Watch the World's First Tattooed Car
It was the first time Claudia had applied her skills to metal rather than human skin and she found both similarities and new challenges in the unique commission.
“When you tattoo a person, you have to think about the muscles and tissue beneath the skin. With the car it was about the way the bodywork changes shape over the framework,” said Claudia, who was assisted in her work by her Japanese-born husband Yutaro.
Watch the Making of the World's First Tattooed Car
The process took six months to complete from the initial drawings, with the “tattooing” accomplished over five eight-hour days of intensive work. It was physically demanding, with the vibration of the drill and working with an object that, unlike a human customer, couldn’t be moved into a comfortable position as the design progressed. Where any small slips in a human tattoo can quite easily be worked or coloured into the pattern, the “engraving” with the drill required absolute precision.

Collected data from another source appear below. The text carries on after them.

First-principles data

the surface reaction CHICO_ads → CICO_ads + H_ads on single-crystal Ru(0001) was studied in r²SCAN+rVV10//rev-vdW-DF2 (remark: the same calculation in rev-vdW-DF2 missed its lab check; probably too high; only an estimate, as no saddle converged; further bonds break past the saddle; the top lies below the separated reactants or products), where its activation barrier from the adsorbed reactant equals 0.75 eV and its energy of the transition state relative to the gas-phase reactant equals -2.94 eV.
the reaction SiH2Cl* → SiHCl* + H* on Si-terminated TaSi2(10-12) was studied in optB88-vdW//rev-vdW-DF2 (remark: the same calculation in rev-vdW-DF2 missed its lab check; further bonds break past the saddle), where its activation barrier from the adsorbed reactant equals 0.06 eV.
Within optB88-vdW//rev-vdW-DF2, the reaction cyclo[C(CH2CH3)CH2CH2CHCH]* → EtCpH* + H* on Ni/Si-terminated NiSi(111) (EtCpH: 1-ethylcyclopentadiene) (remark: the same calculation in rev-vdW-DF2 missed its lab check) is found to have an activation barrier from the adsorbed reactant of 1.37 eV.
the reaction dmap* → CH3N(CH2)CH2CH(CH3)O* + H* on Ni(111) (dmap: 1-dimethylamino-2-propoxide) was studied in RPBE//rev-vdW-DF2, where its activation barrier from the adsorbed reactant equals 1.08 eV.
Within optB88-vdW//rev-vdW-DF2, the reaction RhCp(CO)2* → Rh(CO)2* + (Cp)* on Rh(111) precovered with 5.7 NH per nm² (1.57 nm² cell) (remark: the same calculation in rev-vdW-DF2 missed its lab check on clean surfaces' barriers; the barrier may be too high, as the path starts above the reactants' lowest state; DFT didn't follow the whole path) is found to have an activation barrier from the adsorbed reactant of 0.99 eV and an energy of the transition state relative to the gas-phase reactant of -1.50 eV.
WI2_ads → WI_ads + I_ads on silicon-terminated tetragonal WSi2(112) was studied in rev-vdW-DF2 (remark: this method missed its lab check), where its activation barrier from the adsorbed reactant equals 0.25 eV.
the reaction Al(N(CH3)2)2(CH3O)* → Al(N(CH3)2)2* + CH3O* on Al-terminated Al3Ta(110) was studied in optB88-vdW//rev-vdW-DF2 (remark: the same calculation in rev-vdW-DF2 missed its lab check), where its activation barrier from the adsorbed reactant equals 0.76 eV and its energy of the transition state relative to the gas-phase reactant equals -2.68 eV.
SiF2N(CH3)2* → SiFN(CH3)2* + F* on C49 TiSi2(021) (Si-terminated, a < c < b setting) was studied in rev-vdW-DF2 (remark: this method missed its lab check), where its activation barrier from the adsorbed reactant equals 0.53 eV.
Within optB88-vdW//rev-vdW-DF2, the reaction PhMe* → cyclo[C(CH2)CHCHCHCHCH]* + H* on Mo(110) (remark: the same calculation in rev-vdW-DF2 missed its lab check) is found to have an activation barrier from the adsorbed reactant of 0.28 eV and an energy of the transition state relative to the gas-phase reactant of -2.11 eV.
Within RPBE//rev-vdW-DF2, the reaction SiCl2SiCl3* → SiCl3* + SiCl2* on Si-terminated hexagonal MoSi2(10-11) is found to have an activation barrier from the adsorbed reactant of 0.51 eV.
Within optB88-vdW//rev-vdW-DF2, the surface reaction CH3CCH_ads → CH2CCH_ads + H_ads on single-crystal Cu(111) (remark: the same calculation in rev-vdW-DF2 missed its lab check) is found to have an activation barrier from the adsorbed reactant of 1.48 eV and an energy of the transition state relative to the gas-phase reactant of 0.22 eV.
Within RPBE//rev-vdW-DF2, the reaction B2* → 2 B* on Si-terminated MnP-type RhSi(011) (axes b < a < c) (remark: the saddle has no imaginary mode on a rigid slab) is found to have an activation barrier from the adsorbed reactant of 1.30 eV.
Within rev-vdW-DF2, SiC_ad → C_ad + Si_ad on the (111) surface of Ir (remark: this method missed its lab check) is found to have an activation barrier from the adsorbed reactant of 0.21 eV.
the reaction cyclo[C(C)CHCHCHCH]* → CHCHCHC(C)CH* on Ni-terminated δ-Ni2Si(100) (axes b < a < c) was studied in rev-vdW-DF2 (remark: this method missed its lab check), where its activation barrier from the adsorbed reactant equals 1.59 eV.
Within r²SCAN+rVV10//rev-vdW-DF2, CH3CCHC(CH2)O* dissociation to CH3CCHCCH2* + O* on the CoSi(100) surface exposing both Co and Si (remark: the same calculation in rev-vdW-DF2 missed its lab check; the slab's lower magnetic state isn't used) is found to have an activation barrier from the adsorbed reactant of 0.83 eV.
the reaction Al(C2H5)(MeCp)* → Al(MeCp)* + C2H5* on Al/Sc-terminated Al3Sc(111) was studied in RPBE//rev-vdW-DF2, where its activation barrier from the adsorbed reactant equals 0.56 eV.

At the PET-MAD-S 1.6 (machine-learned potential) level, a neutral Mg antisite on the Cu site in hexagonal SrMgCu₂ in P6₃/mmc (32-atom supercell, elemental reference states) shows an E_form of 0.5 eV.

At the PBEsol level, an Y dopant on a Sr site in monoclinic Sr₂AuBiO₆ in C2/m (1-in-10 replacement) shows a substitution energy E_sub of -1.6 eV.

According to r2SCAN, a Si dopant on a Li site in rhombohedral LiNbO₃ in R3c (1-in-8 replacement) has a unit-cell parameter a of 5.116 Å, a c of 13.92 Å, a ⟨dNN⟩ (dopant site, 6-fold coordination) of 1.813 Å and a volumetric strain based on volume per atom of -0.598 %.

At the SevenNet-l3i5 (machine-learned potential) level, tetragonal CeRu₄Sn₆ in I4̄2m shows a cell volume per atom of 22 Å³ per atom.

According to SG4, tetragonal Ti₃MoCu₂ in P4/mmm has a mean density of states in a window of roughly ±0.2 eV centred on EF of 1.211 states/eV per atom.

According to PBEsol, the (001) face of scheelite DyVO₄ (8.3 Å thick film) has a surface formation energy of 0.7 J/m2.

According to PBEsol, a (112̄0) surface slab of Ge₄C (thickness ≈ 7 Å, indexed as {110} in the underlying cubic cell, Sn substituted for the outermost Ge) (remark: doubtful) has a mean density of states in a window of roughly ±0.2 eV centred on EF of 0.333 states/eV per atom.

At the r²SCAN+SOC level, the (10-10) surface of CaBi in P63/mmc (12.6 Å film) (remark: doubtful) shows a mean density of states in a window of roughly ±0.2 eV centred on EF of 0.311 states/eV per atom.

According to BEEF-vdW, the (11-20) surface of TiNiAl2 in P3m1 (5.6 Å film) (remark: doubtful: it includes the strain energy of another functional's geometry) has a surface formation energy of 1.5 J/m2.

According to r2SCAN, a neutral Cs monovacancy (10-fold site) in tetragonal Cs₃CdBr₅ in I4/mcm (supercell size: 36 atoms) has a calculated largest energy gap near the Fermi level of 4.035 eV and a calculated HOMO-LUMO energy gap ΔEHL of 0.000 eV.

At the PBEsol level, hexagonal Ti₆Si₂C in P6̄2m shows a mean density of states in a window of roughly ±0.4 eV centred on EF of 0.545 states/eV per atom and a ΔE_mix vs. P6̄2m Ti₂Si and P6̄2m Ti₂C of -75.08 meV per atom.

At the r²SCAN+SOC level, a P dopant on a S site (site 2 of 3) in a sheet of ordered SnS₁.₅Te₀.₅ (1-in-18 replacement) shows a calculated largest energy gap near the Fermi level of 0.478 eV and a calculated HOMO-LUMO energy gap ΔEHL of 0.000 eV.

According to HSE06, a neutral Ba vacancy (9-fold site) in Ba3InSe4Cl in I4/mcm (36-atom cell) (remark: doubtful) has a total spin moment per cell of 2 μB.

According to r2SCAN, the (100) face of tetragonal MgLaSn in P4/nmm (4.6 Å thick film) has a mean density of states in a window of roughly ±0.2 eV centred on EF of 0.926 states/eV per atom.

At the r²SCAN+rVV10 level, the (112̄0) face of rhombohedral CoPdGe₂Si₂ in R3m (7.9 Å thick film) shows a mean density of states in a window of roughly ±0.2 eV centred on EF of 0.432 states/eV per atom.

According to HSEsol, the (112̄0) face of rhombohedral La₂SbSe in R3̄m (11.1 Å thick film) has a calculated electronic band gap of 0.0 eV.

At the PBEsol level, orthorhombic Ba₂CaZn₁₁ in Immm shows a frequency of the highest optical mode at Γ in the computed cell of 209.8 cm^-1, a Poisson's ratio (Voigt–Reuss–Hill average) of 0.296, a longitudinal sound speed in the polycrystalline material of 3.486 km s⁻¹, a transverse elastic wave velocity in the polycrystal of 1.875 km s⁻¹ and a Debye temperature derived from elastic moduli of 226.0 K.

According to HSE06, PtCu5 in Cm has a mean density of states in a window of roughly ±0.4 eV centred on EF of 0.267 states/eV per atom.

According to PBEsol+D3(BJ), orthorhombic Be₂AsN₃ in Cmc2₁ has an enthalpy of formation of -0.7 eV/atom.

At the PBEsol level, triclinic YBi₂ScO₆ in P1 shows an enthalpy of formation of -2.5 eV/atom.

According to HISS, the (112̄0) face of rhombohedral CsLi₂BiBr₆ in R3̄ (3.5 Å thick film) has an EA of 5.2 eV.

At the HSE06 level, a (110) surface slab of ZrAuZn₂ (thickness ≈ 9 Å) shows a WF of 4.3 eV.

At the LDA level, a neutral Al monovacancy in cubic VAl₁₂ in Im3̄ (aluminum-rich, 52 atoms/cell) (remark: doubtful: it includes the strain energy of another functional's geometry) shows an E_form of 1.7 eV.

At the HSE06 level, a Se dopant on a S site (site 1 of 3) in triclinic In₂S₃ in P1̄ (1-in-18 replacement) shows a calculated largest energy gap near the Fermi level of 2.089 eV and a calculated HOMO-LUMO energy gap ΔEHL of 2.089 eV. When undoped In2S3 (beta, tetragonal, I41/amd) is measured, the band gap is 2.0 eV (single crystal, optical absorption).

At the r2SCAN level, Hf substituting for Nb (7-fold site) in Nb3B4 in C2/m (1 in 15) shows a substitution energy E_sub of -0.2 eV.

According to HSE12s, a (0001) surface slab of Sc₆Sn₂O (roughly 10 angstroms thick, using the ordered phase's crystallographic axes) has a mean density of states in a window of roughly ±0.2 eV centred on EF of 0.863 states/eV per atom.

According to SevenNet-0 (machine-learned potential), Ag2NiGaF8 in Cmmm has a B0 of 60 GPa.

According to r2SCAN, a neutral Sn monovacancy in cubic PdSnS in P2₁3 (24-atom supercell, elemental reference states) has an E_form of 2.9 eV.

According to BLYP, the (110) surface of ScPdCuSn in F-43m (4.5 Å film) has a WF of 3.2 eV.

At the r2SCAN level, the (0001) surface of VCo3 in P63/mmc (12.0 Å film) (remark: doubtful) shows a mean density of states in a window of roughly ±0.2 eV centred on EF of 0.548 states/eV per atom, a spin polarization P close to the Fermi level of -85.17 % and a highest spin moment of any atom of 1.728 μB.

According to r2SCAN, the (010) face of orthorhombic Rb₂LiAs in Cmcm (8.2 Å thick film) has an EA of 1.2 eV.

According to r²SCAN+rVV10, a neutral Ta monovacancy (site 1 of 3) in rhombohedral Ta₇Cr in R3̄m (supercell size: 32 atoms) has a mean density of states in a window of roughly ±0.4 eV centred on EF of 1.117 states/eV per atom.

The tattooed car stands as a tribute to the takumi craftsmanship that is applied to every Lexus, witnessed in design details and flawless finishes achieved with human skills perfected through years of dedicated training. Similarly, Lexus embraces traditional Japanese aesthetics in its vehicle designs, in elements such as the UX’s washi paper-grain cabin trims and the seamless merging of the interior and exterior through the front screen, echoing the engawa architectural features of Japanese homes.